What am I learning? The crime of commission has been addressed. Now comes the damage of omission. People that did their best and their best is not enough. Not enough to put a roof over my head. Not enough to protect me from harm’s way. Not enough to speak my language of non-neurotypical people.
I used to think that I have had more than one Mother. My first stepmother. The second one. Two maternal aunts. Three paternal aunts. My friends’ mothers. Optimism swung too far, away from reality. I was born onto one mother and one father. A child of two people. No more, no less. And how parents treat their offspring is different from all others. This is law of nature.
I remember calling my first stepmother while in university. To ask for advice on matters of life. “I don’t know” was her answer. Few years later, I call her by mistake, when wanting to call one of paternal aunts. She takes offense and stops talking to me for years.
One is neutral and absent, paying for my uniform at MMA, to make up for the money my father took. She didn’t stop by to say ‘hi’.
One lies to get $5000 from me to prop up her son’s restaurant he never wanted. He always wanted to run his own Taekwondo Dojang. A dream he achieved later in life, after being told this is not how he should live his life.
The final one. I write letters. I call. No return of reply. One day in Yujong, Daejeon. I decide to use a different route. Walk to their address. As I get closer, I know I’m on right track, memory of the past coming back to me. Outside the metal door, I hear her on the phone. I knock on the door and yell out my name. Beyond happy to have found them long last. “Who are you?” She asks uninvitingly.

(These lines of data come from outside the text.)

Q: What does DFT (PBEsol) give for a slab model of the (110) surface of CrMnIrSi (ca. 8 Å thick, outermost chromium exchanged for titanium) (remark: doubtful)?
A: The density of states within about 0.2 eV of the Fermi level is 0.819 states/eV per atom, the spin polarisation near the Fermi level is 7.27 % and the largest spin moment on one atom is 2.876 μB.

Task: estimate the DFT (PBEsol) result for the (100) surface of Pd6CuAs (space group I4/mmm) (6.1 Å film).
Answer: density of states within about 0.2 eV of the Fermi level 0.939 states/eV per atom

Simulation summary

A 2D sheet of NiIBr (under an in-plane biaxial strain of +2%) was studied in DFT-r2SCAN, where its largest local spin magnetic moment μ_spin equals 1.471 Bohr magnetons.
Within PBEsol+U, CaMnF4 (space group I4/mcm) (+2.4% biaxial strain in the (001) plane, other dimensions held) is found to have a largest local spin magnetic moment μ_spin of 4.744 Bohr magnetons.
Li2CaVF8 (space group I-4) was studied in DFT-r2SCAN, where its largest local spin magnetic moment μ_spin equals 1.030 Bohr magnetons.
CdMnTe2 (space group Cm) (uniaxial strain ε = +1.2% along [010]) was studied in DFT-PBEsol, where its largest local spin magnetic moment μ_spin equals 4.118 Bohr magnetons, its strain energy per atom equals 0.522 meV per atom and its uniaxial stress σ (positive in tension) equals 0.450 GPa.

Compound, Symmetry, System, Theory, Calculated band gap [eV]
Mo1 N2 Ta1, No. 25, "Pmm2 site ordering, fraction of unlike pairs = 33%", HISS, 0.00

Ga5BP6 (P3m1), C_P (site 3 of 6), sublattice concentration 1/18 by SevenNet-l3i5 (machine-learned potential) => substitution energy E_sub 1.88 eV
Li4TaBiNb2O12 (C2) by PBE (remark: doubtful: it includes the strain energy of another functional's geometry) => enthalpy of mixing ΔH_mix from the C2/m end members Li2TaNbO6 and Li2BiNbO6 17.01 meV atom⁻¹
TiPtSi (Pnma), V_Ti[0], 24-site supercell, all Δμ = 0 relative to the elemental phases by PBEsol (remark: doubtful: it includes the strain energy of another functional's geometry) => energy of formation 3.56 eV
Cu(110) surface, film thickness 3.9 Å by PBEsol => electron work function 4.53 eV [observed: work function 4.48 eV (fcc, single crystal, (110) face, photoemission)]
MgCdZn2S4 (P3m1) by PBE+D3(BJ) => calculated Eg 1.92 eV
Cu2SO4 (Fddd), two-dimensional (2D) nanosheet, 1 layer thick by rVV10 => CBM depth below vacuum 3.63 eV
Ga2AlPAs2(100) surface (I-4m2), film thickness 7.9 Å by PBE => calculated Eg 1.11 eV
InGa (Pm-3m) by LDA (remark: doubtful) => electronic DOS in a window of about ±0.4 eV centered on the Fermi energy 0.473 states/eV per atom
Ga4SbP3 (P-43m) by r²SCAN => volume per atom 22.2 Å3/atom
Pb2SSe(11-20) surface (P3m1), film thickness 8.4 Å by LDA => ionisation energy 4.68 eV
Zn2InGa3O8 (Cm) by MACE-MPA-0+D3(BJ) (machine-learned potential) => volume per atom 11.4 Å3/atom
stishovite (SiO2) (P42/mnm), (110) surface, 5.9 Å film by HSE06@PBE => ionisation energy 9.50 eV [observed: SiO2 (amorphous): ionisation energy 9.4 eV]
Sn3Se2S4 (P-1), two-dimensional (2D) nanosheet, 2-layer by LDA => cleaving energy 0.18 J m-2
Co3Ga (P63/mmc), (0001) surface, 6.1 Å film by PBEsol => electronic DOS in a window of about ±0.2 eV centered on the Fermi energy 1.292 states/eV per atom, spin polarization near EF -68.61 %, largest local magnetic moment (spin contribution) 1.540 μ_B
NaLaTe2(10-10) surface (R-3m), film thickness 7.9 Å by HSE06@PBE => CBM depth below vacuum 3.03 eV
Cd2SeTe (R3m) by HSE06@PBE => calculated Eg 0.91 eV
In2GaAlAs4(010) surface (Cm), film thickness 8.4 Å by MS2 => ionisation energy 5.24 eV
MgSn5O6 (Pm), two-dimensional (2D) nanosheet, 2-layer by revTPSS => electron effective mass m* 0.58 mₑ
EuB6 (Pm-3m) by PBEsol => lattice parameter a 4.127 Å, crystallographic density Dx 5.124 g cm⁻³, average nearest-neighbor distance ⟨dNN⟩ 1.853 Å, shortest interatomic distance 1.657 Å [observed: a = 4.182 Å (CaB6 type), density 4.91 g/cm³ (cubic, 298 K)]
ZrCuSiP(100) surface (P4/nmm), film thickness 3.6 Å by r²SCAN => calculated Eg 0.00 eV
β-Ge3N4, Bi_Ge, sublattice concentration 1/12 by PET-OMat-S (machine-learned potential) => substitution energy E_sub 4.43 eV
MnFeB8(110) surface (P2/m), film thickness 10.0 Å by PBE (remark: doubtful) => surface formation energy 1.71 J m-2
HfTiC2(10-10) surface (R-3m), film thickness 3.7 Å by PBE => average nearest-neighbor distance ⟨dNN⟩ 2.099 Å, geometric slab thickness excluding atomic radii 2.340 Å, shortest interatomic distance 2.047 Å
NbWTe2S2, sheet by LDA => enthalpy of mixing from the two-dimensional end members NbWS4 and NbWTe4 of the same structure type -12.71 meV atom⁻¹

DFT-LDA run on CaZn3O4 (Amm2), -2% biaxial strain in the (010) plane finished: atomic volume = 12.8 Å3/atom
PW91 run on Ru₆Ir (No. 164), at p = 1.5 GPa finished: atomic volume = 13.9 Å3/atom
DFT-LDA run on tetragonal barium carbide (No. 139) finished: atomic volume = 21.7 Å3/atom
PET-MAD-S 1.6 (machine-learned potential) run on TaMo₆ (No. 69), ε_[010] = +2%, uniaxial finished: atomic volume = 16.2 Å3/atom
PET-OMat-S (machine-learned potential) run on Y2Sc2Al3N7 (R-3m), +2.4% biaxial strain in the (0001) plane finished: atomic volume = 11.5 Å3/atom
DFT (PBE) run on half-Heusler zirconium nickel tin (No. 216) finished: atomic volume = 19.4 Å3/atom; vs experiment: volume = 18.91 Å³/atom (diffraction)
PET-OMat-S (machine-learned potential) run on MgCoO2 (Pmc21) (remark: not the ground state) finished: atomic volume = 12.3 Å3/atom
DFT (PBEsol) run on hafnia (No. 29), ε_[010] = +1.6%, uniaxial finished: atomic volume = 11.0 Å3/atom; vs experiment: unstrained HfO2 (P21/c): volume = 11.53 Å³/atom (diffraction)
| Compound | Space group | Case | measured | Method | Result |
|---|---|---|---|---|---|
| Li₂Cs₃GeAs₃ | P6̄2m, #189 | - | - | HSE06 | computed minimum direct band gap 1.65 eV |
| Bi₃Ba₂Li | I4mm, #107 | wavelength: 1064, thickness: 10 | - | PBE, from the optical spectrum | ħω_p (Drude) 4.37 eV |
| Al₂Mg | Fd3̄m, #227 | - | - | r2SCAN | computed band-gap energy 0.00 eV |
| InAuMg | F4̄3m, #216 | wavelength: 633, thickness: 10 | - | PBE | chroma C* 24; fraction of incident solar radiation absorbed by a flat surface 24 %; daylight transmittance at a film thickness of 10 nm 50 %; width of the energy window where the principal components of Re ε differ in sign 0.00 eV; absolute reflectance anisotropy between polarizations at 633 nm 0 points |
| ZrHg₄Cl₆ | P3̄1m, #162 | - | - | r²SCAN+rVV10 | width of the energy window where the principal components of Re ε differ in sign 1.16 eV; chroma C* 24; lightness in CIE L*a*b* colour space 65; color coordinate a* -2; b* 24; lowest principal plasma energy 0.69 eV |
| ZrSiSe | P4/nmm | - | density 5.98 g/cm³ (tetragonal, X-ray density) | rev-vdW-DF2 | crystallographic density D_x 5.93 g/cc; energy relative to the most stable decomposition products -117 meV/atom; total density of states (TDOS) at E_F 0.11 per eV per atom |
| InMg₂Li₂ | R3m, #160 | pair: Li Mg | - | a learned potential | energy cost of the most favorable two-atom site exchange from a machine learning interatomic potential, in cells relaxed by that potential and not by DFT -0.16 eV; MLIP energy of the most stable alternative ordering relative to the crystal (smallest cells, or any cell if clearly below the crystal, relaxed with the MLIP but not DFT) -31 meV/atom |
| Hf3Zr3NiTe2 | P-62m | - | - | PBEsol | ρ(300 K) 37.6 uOhm cm |
| Sn₂MgLi₅ | I4̄2d, #122 | - | - | r2SCAN | lowest principal plasma energy 4.34 eV; fraction of incident solar radiation absorbed by a flat surface 49 %; plasmonic quality factor −ε_1/ε_2 at 633 nm 0.00; R at 633 nm 26 %; absolute reflectance anisotropy between polarizations at 633 nm 1 points; median-to-maximum ratio of the plasma frequencies along the three principal axes 0.97 |
| WI₂F₆ | C2/m, #12 | - | - | r2SCAN | plasmonic quality factor −ε_1/ε_2 at 633 nm 0.00; R at 633 nm 22 %; absolute reflectance anisotropy between polarizations at 633 nm 44 points |
| Sc2Se3 | R-3 | - | Sc2Se3 (Fddd): band gap 2.13 eV | HSE06 | computed minimum direct band gap 2.08 eV |
| ZnCa₂SiI | R3m, #160 | - | - | r²SCAN+rVV10 | energy relative to the most stable decomposition products 1 meV/atom; total density of states (TDOS) at E_F 0.27 per eV per atom |
| ZrOSe | P4/nmm, #129 | - | - | G0W0@r²SCAN (with r²SCAN's spin-orbit coupling added) | computed G0W0+SOC direct band gap 1.45 eV; computed energy difference between the lowest direct and fundamental quasiparticle gaps (G₀W₀ including spin–orbit coupling) 0.00 eV |
| TiPb₂O₄ | I4/mmm, #139 | - | - | r2SCAN | E_form -2.08 eV per atom |
| ScTaS4 | P2/m | - | - | optB86b-vdW | net magnetic moment μ 0.00 μB per atom |
| Rb2LiAlCl6 | Fm-3m | - | - | r²SCAN+rVV10 | crystallographic density D_x 2.96 g/cc; energy relative to the most stable decomposition products 0 meV/atom; E_coh 3.64 eV per atom |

When Ca₃SnO(110) with a MgB₇(010) overlayer is calculated with r2SCAN+rVV10, the work per unit area to separate the interface into two free surfaces is 2.35 J/m², the smallest cross-interface atomic separation is 2.09 Å and the interface dipole (ID) is 1.73 eV. When P3121 GeO2(10-10) on R-3 MnTiO3(01-12) is calculated with r2SCAN+rVV10, the work per unit area to separate the interface into two free surfaces is 2.65 J/m², the smallest cross-interface atomic separation is 1.74 Å and the interface dipole (ID) is 0.15 eV. When YH2 on Si(110) is calculated with DFT-r2SCAN, the interface energy per unit area is 0.68 J/m². When Mg substituting for Al, Ga or In at the In₀.₅Al₀.₅As/In₀.₅Ga₀.₅As(001) interface (1.44×10¹⁴ per cm²) is calculated with DFT-r2SCAN, the interfacial segregation energy relative to bulk In₀.₅Ga₀.₅As is 0.03 eV, the interfacial segregation energy relative to bulk In₀.₅Al₀.₅As is -0.11 eV and the partitioning energy (bulk In₀.₅Al₀.₅As minus bulk In₀.₅Ga₀.₅As) is 0.14 eV.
Calculated properties

crystal  space group  case  functional  volume [Å³ per atom]  observed
Zr₀.₇₅Ta₂.₂₅AlC₂  #194  substitutionally disordered alloy  r2SCAN meta-GGA  13.8  -
Ta₂V₀.₇₅Ni₀.₂₅O₆  #136  substitutionally disordered alloy  r²SCAN+U  11.5  -
apatite-type Ba₂La₃Si₃O₁₂F  -  -  r2SCAN meta-GGA  15.1  -
Ta₂GaC MAX phase  -  -  r2SCAN meta-GGA  14.2  -
niobium tetratelluride (NbTe₄)  #124  -  r²SCAN+rVV10  29.4  volume 28.88 Å³/atom (diffraction)
SrMn₇O₁₂  #204  -  r2SCAN meta-GGA  10.1  -
CrSnO₄  #65  -  r2SCAN meta-GGA  10.8  -
Mg0.5Zn0.5SiP2  I-42d  random alloy  r2SCAN meta-GGA  19.9  -
Co₀.₂₅Ni₀.₇₅Ta₂O₆  #136  substitutionally disordered alloy  r²SCAN+U  11.4  -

Her husband is in, and he breaks into a broad smile, welcoming me in. “Have you eaten? Did you have dinner? Wife, please bring out some fruit.” As she peels half a pear, he cannot stop smiling. Me too, I am happy to see him.
He works still, keeping himself busy. With her bad knees she can’t get around too much. The apartment that used to be new and spacious 33 years ago hasn’t changed. One room is filled with old and decrepid things they will never use. Framed are photos of them and their two adult children. One adult son with a daughter. The other one never married.
He walks me out to the bus stop, for me to get to my friend’s place.
Next week, I call her to set up a dinner together. Few days later, her mother passes. Technically, her aunt. Dinner is cancelled without my knowledge. I’m surprised she didn’t call to say she’s leaving for the USA.
Her eldest, my favorite cousin. I call him to see if we can meet to catch up. Have a meal. “I’m busy. I have to work on this paper. I have to work.” After a long list of excuses, I see that he doesn’t want to meet me. A surprise. he is ashamed of himself for not having launched into a successful career.
I don’t know. They say you can fathom the deepest of creeks but not insides of a human being.
What I know is they are not happy to see me. I had been searching for twenty years to find them. I didn’t want anything from them. Except to say thanks for all they did for us. To reconnect and understand their stories. To share a meal. Maybe it’s because of shame. Because they have nothing to give. But what I know is this. If you want something, you will make time.
Contrast this to a complete stranger. A customer at site that I first worked out of. At a drop of a phone call, he invites me to his work. He invites me to a hike, and he keeps making himself available. Doing what he can to make my life easier.
Back to where I started. Because I have been used to around unavailable people, I incorrectly associated unavailability with normalcy. Not seeing the other side of the coin. Those who really care for me will always show up. Make time to see me.
Like three months ago when Sane got to me at 6:30am for a walk before she flew back to Germany.
I have plenty of people who are available and loving. Like my aunts who will always make time for me. Like their children.
To seeing more clearly. Letting go of people that are unavailable.